Hi,
Kammi’s summary is very comprehensive, try to open source first. and
you'd better find an experienced mentor to help you, it will be very
helpful ! Good luck
Best Regards
---
DolphinScheduler(Incubator) PPMC
Lidong Dai
dailidon...@gmail.com
---
On Sun, Feb 28, 2021 at 6:52 PM Furkan KAMACI
wrote:
> Hi,
>
> Actually you have a detailed documentation which explains which approach
> you have compared to similar systems and performance metrics of following
> them i.e. reducing storage 10 to the 100 times or having low latency
> queries.
>
> My advices are (some of them are same with Sheng's and Liang's ):
>
> 1) Find an experienced mentor to guide you.
>
> 2) Start to translate your documentation to English.
>
> 3) Open source your project. How can we have a comment on your project if
> we cannot see anything about it?
>
> 4) Gain contributors to your project. At least you should show your
> intention to have committers/contributors out of your company. Eliminate
> the risk of being non-meritocratic management of the project.
>
> 5) Structure your proposal.

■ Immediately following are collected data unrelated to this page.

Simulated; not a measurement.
{"formula": "Tl2MnCl5", "space_group": "Cm", "property": "band gap", "method": {"name": "HSE06, without phonons or spin–orbit coupling, but for the values that name the coupling", "program": "dft", "known_error": "In our tests on 44 magnetic insulators of 3d metals, HSE06 missed the measured gap, mostly an edge of absorption, by 0.7 eV on average, and was usually too wide."}, "notes": ["The least direct gap is taken within one spin.", "That is with the moments along c, and is only an estimate, since a magnet's band edges may be other states in the two methods.", "Coordinates of k are in the reciprocal axes of the conventional cell.", "The remaining notes are on the crystal's structure and ground state.", "r²SCAN+U+rVV10 can choose the wrong magnetic order, or give one to a crystal that really has none."], "values": {"band_gap_eV": 1.91, "gap_type": "indirect", "valence_top_at": "Γ", "conduction_bottom_at": "zone-boundary point k = (0.5, 0.5, −0.5)", "least_direct_gap_eV": 2.25, "least_direct_gap_at": "zone-boundary point k = (0.5, 0.5, 0)", "band_gap_with_spin_orbit_eV": 1.91, "sizes_of_the_largest_moments_within_atomic_spheres_μB": {"Mn": 3.68}}, "structure": {"cell": {"a": 11.389, "b": 6.974, "c": 7.134, "beta": 126.77}, "sites": [["Tl", "2a", 0, 0, 0], ["Tl", "2a", 0.4974, 0, 0.4594], ["Mn", "2a", 0.2282, 0, 0.702], ["Cl", "2a", 0.9729, 0, 0.4181], ["Cl", "4b", 0.2458, 0.2305, 0.9476], ["Cl", "4b", 0.2828, 0.2299, 0.5347]], "relaxed_in": "r²SCAN+U+rVV10 (U = 1.7 eV on Mn)", "starting_structure": "a calculated one from the Alexandria database"}, "ground_state": {"method": "r²SCAN+U+rVV10", "program": "dft", "energy_above_hull_meV_per_atom": 81, "band_gap_eV": 0.9, "band_gap_with_spin_orbit_eV": 0.9, "magnetic_order": "ferromagnetic"}, "notes_on_the_results": {"notes": ["Both edges belong to the majority spin.", "Spin–orbit coupling doesn't change the gap in r²SCAN+U+rVV10 on this structure, and so is taken not to change HSE06's.", "The remaining notes are on the crystal's structure and ground state.", "The crystal's relaxation began in space group I4mm with 8 atoms in the primitive cell, and didn't keep that symmetry."]}, "run_times": {"this_property": ["HSE06 single point with band energies (8 atoms, 3×3×3 k-mesh, bands at 7 k-points, spin-polarised): 42 s on 16 vCPUs (Intel Xeon)."]}}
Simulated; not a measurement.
{"formula": "TiH2Te2", "space_group": "C2/m", "property": "band gap", "method": {"name": "HSE06, without phonons or spin–orbit coupling, but for the values that name the coupling", "program": "dft", "known_error": "In our tests HSE06 closed several narrow gaps, of up to 0.3 eV, and an optical one of 0.75 eV. A zero can also be false where the real crystal has a lower symmetry."}, "notes": ["The calculation keeps the crystal's symmetry, so it could miss a gap that needs orbitals or charges to order, or atoms to pair."], "values": {"band_gap_eV": 0.0, "band_gap_with_spin_orbit_eV": 0.0}, "structure": {"cell": {"a": 6.505, "b": 3.766, "c": 9.605, "beta": 102.05}, "sites": [["Ti", "2a", 0, 0, 0], ["H", "4i", 0.4621, 0, 0.5243], ["Te", "4i", 0.2773, 0, 0.8175]], "relaxed_in": "r²SCAN+rVV10", "starting_structure": "a calculated one from the Alexandria database"}, "ground_state": {"method": "r²SCAN+rVV10", "program": "dft", "energy_above_hull_meV_per_atom": 31, "band_gap_eV": 0.0, "band_gap_with_spin_orbit_eV": 0.0, "magnetic_order": "none"}, "notes_on_the_results": {"notes": ["The valence and conduction bands overlap, by at least 0.57 eV.", "When HSE06 is made self-consistent with spin–orbit coupling, any gap is still under 0.05 eV."]}, "run_times": {"this_property": ["HSE06 single point with band energies (5 atoms, 144 k-points, bands at 4 k-points): 26 s on 16 vCPUs (Intel Xeon).", "HSE06 single point (5 atoms, 144 k-points): 19 s on 16 vCPUs (Intel Xeon).", "HSE06+SOC single point with band energies (5 atoms, 144 k-points, bands at 1 k-point): 2.6 min on 16 vCPUs (Intel Xeon).", "Together these used 54 vCPU-minutes."]}}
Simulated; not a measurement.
{"formula": "Cs3BiSb2O6", "space_group": "P-3m1", "property": "Mössbauer parameters", "of": {"nucleus": "121Sb"}, "method": {"name": "r²SCAN", "program": "dft", "known_error": "In our tests its isomer shifts missed 16 measured ones by 0.5 mm/s on average, and its quadrupole couplings missed 83 measured ones of various elements, three of them Sb's, by 10% in the median."}, "notes": ["The parameters are for atoms at rest. Velocities are for the γ ray of 37.13 keV. The coupling is eQVzz, for the ground level's tabulated quadrupole moment Q of −543 mb (Stone, IAEA, INDC(NDS)-0833, 2021).", "The isomer shift is against InSb, from the density at the nucleus by a straight line that is fitted to the measured shifts of 16 sites. In our tests that line put InSb itself at +0.47 mm/s, and not at zero. How well it ranks similar crystals hasn't been tested.", "Spin–orbit coupling is left out, which can move the gradients at and beside Bi and Sb. In our tests it moved some heavy elements' by next to nothing, and Bi's in Bi₂Se₃ by over half.", "The remaining notes are on the crystal's structure and ground state.", "The gap in r²SCAN is typically 20 to 30% too narrow, by our tests.", "With spin–orbit coupling a gap in r²SCAN is usually too narrow, so it needn't be nearer the real one than the gap without."], "structure": {"cell": {"a": 6.339, "c": 7.925}, "sites": [["Cs", "1a", 0, 0, 0], ["Cs", "2d", "1/3", "2/3", 0.3316], ["Bi", "1b", 0, 0, 0.5], ["Sb", "2d", "1/3", "2/3", 0.7874], ["O", "6i", 0.1752, 0.8248, 0.6763]], "relaxed_in": "r²SCAN", "starting_structure": "a guess, made by putting other elements into another crystal's structure, and relaxing or resizing it with learned potentials"}, "values": {"sites": {"Sb": {"isomer_shift_mm_per_s": 0.13, "quadrupole_coupling_mm_per_s": 11.55, "Vzz_1e21_V_per_m2": -26.3, "asymmetry": 0, "Vzz_axis": "along c"}}}, "ground_state": {"method": "r²SCAN", "program": "dft", "energy_above_hull_meV_per_atom": 11, "magnetic_order": "none"}, "notes_on_the_results": {"notes": ["By Löwdin's projections, Sb's valence shell holds 1.46 s and 2.11 p electrons, of which the p orbital along the axis of Vzz holds 0.95 electrons, and the two across it 0.58 each on average. These counts move charge from anions to cations, so they compare only between sites with like neighbours, and to about 0.03 electron. In our tests such counts followed large changes of a gradient, but not always those of about 10%. In a few test crystals an s electron was worth about −19 mm/s of shift, and a p electron +1."]}, "run_times": {"this_property": ["r²SCAN single point with electric field gradients (12 atoms, 144 k-points): 19 s on 4 vCPUs (Intel Xeon).", "r²SCAN single point (12 atoms, 144 k-points): 22 s on 4 vCPUs (Intel Xeon).", "Together these used 2.7 vCPU-minutes."]}}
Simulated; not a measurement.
{"formula": "ErAgSn", "space_group": "P-62m", "property": "Mössbauer parameters", "of": {"nucleus": "119Sn"}, "method": {"name": "r²SCAN", "program": "our DFT code", "known_error": "In our tests its isomer shifts missed 27 measured ones by 0.12 mm/s on average, and its splittings were typically a quarter off, and too large for tin(II)."}, "notes": ["The parameters are for atoms at rest. Velocities are for the γ ray of 23.87 keV. The splitting has the sign of eQVzz, for the excited level's tabulated quadrupole moment Q of −132 mb (Stone, IAEA, INDC(NDS)-0833, 2021). A site's number counts its element's sites in the structure's order.", "The isomer shift is against CaSnO₃ or SnO₂, from the density at the nucleus by a straight line that is fitted to the measured shifts of 27 sites. How well it ranks similar crystals hasn't been tested. Any hyperfine field from the 4f moments of Er is left out.", "Spin–orbit coupling is left out, which can move the gradients at and beside Sn. In our tests it moved some heavy elements' by next to nothing, and Bi's in Bi₂Se₃ by over half.", "The remaining notes are on the crystal's structure and ground state.", "A real form can lie above another if it is made at high pressure or temperature. DFT can also misrank two forms, as r²SCAN puts rutile above anatase, and hcp Co above bcc.", "Er is calculated as trivalent, with its 4f electrons held in the core, so their moment and levels are left out. Its PAW file is pslibrary's, regenerated with an added f projector that was set by agreement with VASP.", "The ground state's values with spin–orbit coupling are our DFT code's without it, plus the changes that VASP finds in r²SCAN, since our DFT code can't add it with our PAW files that hold 4f electrons in the core."], "values": {"sites": {"Sn1": {"isomer_shift_mm_per_s": 1.7, "quadrupole_splitting_mm_per_s": -0.29, "Vzz_1e21_V_per_m2": 3.5, "asymmetry": 0, "Vzz_axis": "along c"}, "Sn2": {"isomer_shift_mm_per_s": 1.71, "quadrupole_splitting_mm_per_s": 0.77, "Vzz_1e21_V_per_m2": -9.24, "asymmetry": 0, "Vzz_axis": "along c"}}, "mean_isomer_shift_mm_per_s": 1.71}, "structure": {"cell": {"a": 7.331, "c": 4.442}, "sites": [["Er", "3f", 0.4287, 0, 0], ["Ag", "3g", 0.753, 0, 0.5], ["Sn", "1a", 0, 0, 0], ["Sn", "2d", "1/3", "2/3", 0.5]], "relaxed_in": "r²SCAN", "starting_structure": "a calculated one from the Materials Project"}, "ground_state": {"method": "r²SCAN", "program": "our DFT code", "energy_above_hull_meV_per_atom": 21, "magnetic_order_without_4f_moments": "none"}, "notes_on_the_results": {"notes": ["By Löwdin's projections, Sn1's valence shell holds 1.45 s and 3.50 p electrons, of which the p orbital along the axis of Vzz holds 1.18 electrons, and the two across it 1.16 each on average; Sn2's valence shell holds 1.35 s and 3.42 p electrons, of which the p orbital along the axis of Vzz holds 1.16 electrons, and the two across it 1.13 each on average. These counts move charge from anions to cations, so they compare only between sites with like neighbours, and to about 0.03 electron. In our tests an imbalance of under 0.2 electron followed the gradient poorly. In a few test crystals an s electron was worth about +3.6 mm/s of shift, and a p electron −0.4.", "The remaining notes are on the crystal's structure and ground state.", "The crystal lies 21 meV per atom above another structure of this formula, one from the Materials Project in space group P6_3mc."]}, "run_times": {"this_property": ["Our DFT code, r²SCAN single point with electric field gradients (9 atoms, 2,299 k-points): 27 s on 16 vCPUs (AMD EPYC).", "Our DFT code, r²SCAN single point with electric field gradients (9 atoms, 1,134 k-points): 43 s on 4 vCPUs (AMD EPYC).", "Our DFT code, r²SCAN single point (9 atoms, 539 k-points): 37 s on 4 vCPUs (AMD EPYC).", "Together these used 13 vCPU-minutes."]}}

Explain why people need this project, which
> problems do current projects have and how you managed to handle them. We
> should understand is it a bundle of other projects, a completely new
> project, or a wrapper of other projects which eliminates the shortcomings
> of them.
>
> 6) Find a suitable name for your project in order to not try to solve
> trademark problems that may lose your time if you enter the incubation.
>
> Kind Regards,
> Furkan KAMACI
>
>
> On Sun, Feb 28, 2021 at 1:02 PM Liang Chen
> wrote:
>
> > Hi
> >
> > It would be better if you could find an experienced IPMC member to help
> you
> > for preparing the proposal.
> > Based on Sheng Wu input, i have one more comment : can you please explain
> > what are the different with other similar data analysis DB? you can
> > consider explaining from use cases perspective.
> >
> > Regards
> > Liang
> >
> >
> > fp wrote
> > > Dear Apache Incubator Community,
> > >
> > >
> > > Please accept the following proposal for presentation and discussion:
> > > https://github.com/lucene-cn/lxdb/wiki
> > >
> > >
> > > LXDB is a high-performance,OLAP,full text search database.it`s base on
> > > hbase,but replaced hfile with lucene index to support more effective
> > > secondary indexes,it`s also base on spark sql,so that you can used sql
> > api
> > > to visit data and do olap calculate. and also the lucene index is store
> > on
> > > hdfs (not local disk).
> > >
> > >
> > > In our Production System, LXDB supported 200+ clusters,some of the
> single
> > > cluster is 1000+ nodes,insert 200 billion rows per day ( 2
> > > billion rows for total), one of the biggest single table has 200million
> > > lucene index on LXDB.
> > >
> > >
> > > Hadoop`s father Doug Cutting cut nutch into HBase, MapReduce (hive),
> > HDFS,
> > > Lucene.We have merged these separated projects again,LXDB equals
> > > spark sql+hbase+lucene+parquet+hdfs,it is a super database.It took me
> 10
> > > years to complete these merging operations.But the purpose is no
> longer a
> > > search engine, but a database.
> > >
> > >
> > >
> > >
> > >
> > > Best regards
> > > yannian mu
> > >
> > >
> > >
> > >
> > > LXDB Proposal
> > > == Abstract ==
> > > LXDB is a high-performance,OLAP,full text search database.
> > >
> > >
> > > === it`s base on hbase,but replaced hfile with lucene index to support
> > > more effective secondary indexes.===
> > > we modify hbase region server ,we change hfile to lucene,when put
> > > data we put document to lucene instande of put data to
> hfile
> > > lucene index store on region server (it is not sote in
> > > different cluster like elstice search+hbase ,it takes to copy of data)
> > >
> > >
> > > === it`s base on spark sql for olap===
> > > we Integrated spark and hbase together ,it`s useage like this ,
> > > 1.unpackage lxdb.tar.gz
> > > 2.config hadoop_config path,
> > > 3.run start-all.sh to start cluster.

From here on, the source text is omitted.